Skip Navigation
Expand
Knowledge Advanced URL Content Type
Answer ID 12484   |   Last Review Date 11/29/2022

Why would we use a URL Content Type?

Environment:

  • Oracle B2C Service
  • Sites with Knowledge Advanced only, all versions
  • Authoring, Content Creation for URL Answers

Issue:

A specific Content Type can be added for URLs that you would like to be crawled and appear as articles.  This content type has to have a specific reference key of URL_ANSWER and there has to be one field with reference key URL.  If it also recommended that a field wtih SUMMARY reference key be used as the URL title.  If a summary field is not added then the title will be pulled from the page based on document crawl rules.  The labels can be adjusted to meet customer needs and other fields can be added for documentation, but they are not crawled.  Only a SUMMARY and URL field are crawled and indexed.  If the summary field is a master identifier field it will show up as the title where IM master identifiers are used, like browse, search, find, IM reports etc.  This is what is recommended.
 
Resolution:
 
This content type acts just like any other content type with two exceptions.
1. The URL field is crawled with depth of 1, if the URL is complete and can be crawled.

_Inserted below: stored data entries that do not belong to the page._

In3AlGaBP6 [Cm]
functional: PBEsol
remark: doubtful: the cell and its end members may not have kept one structure
energy of mixing from GaAl4BP6 and GaIn4BP6 in the Cm structure: -15.85 meV/atom

PtCaBa [P4/nmm]
functional: r2SCAN
remark: doubtful
density of states within about 0.2 eV of the Fermi level: 0.480 states/eV per atom

GaSi3C3N [Pm]
functional: WC
calculated band gap: 2.55 eV

Zn2CdBe2Se5 [R3m]
functional: HSE06
lattice constant a: 3.924 Å
lattice constant c: 48.86 Å

VZnMgO4 [Imma]
functional: BEEF-vdW
remark: doubtful: it includes the strain energy of another functional's geometry
formation energy: -2.20 eV/atom

MgScTiS4 [Imma], Sn substituting for Ti, 1 in 4
functional: r2SCAN
density of states within about 0.4 eV of the Fermi level: 0.236 states/eV per atom
spin polarisation near the Fermi level: 64.13 %
net spin moment of the cell: 2.403 μB
largest spin moment on one atom: 0.913 μB

GaIn3NAs3(010) slab [Cm], 4.0 Å film
functional: HSE06
ionization potential: 5.85 eV

ZnNaCsS2 [C2/c]
functional: HSE06
calculated band gap: 3.54 eV

CaLa3Se4 [Cmmm], P substituting for Se (next to 2 Ca and 4 La), 1 in 16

The URL can point to valid KA supported document type like HTML (like https://docs.python.org/3/library/decimal.html), PDF, MS-WORD, MS-EXCEL, MS-POWERPOINT, TEXT, XML, IQXML, RTF, OPEN-OFFICE-DOCUMENT, OPEN-OFFICE-SPREADSHEET and OPEN-OFFICE-PRESENTATION.
2. The content type article itself is not shown to users except in the preview pane, just the URL is opened when the article is opened from the search or browse functions.  Any extra fields are for information purposes in authoring only.
 
The differences between an external web collection created in the collection setup interface are:
1. External web collections are scheduled to crawl incrementally for every 15 minutes for changes based on timestamps. External web collections are crawled in FULL mode (Complete re-crawl and re-index) weekly for all changes.  The URL answer is only crawled when the content article is updated.  Since the content is a URL the up to date content is always shown, but there could be an phrase or excerpt returned in search that is no longer correct.
2. The External web collection is a spider crawl, there is no depth but there is a limit to the collection size.  The URL answer is only crawled as a single url page.
 
Conclusion:

What this might be best for is documents that you want to host on your own server.  HTML pages themselves might be better in a web collection unless they are very static and you really only want one page crawled.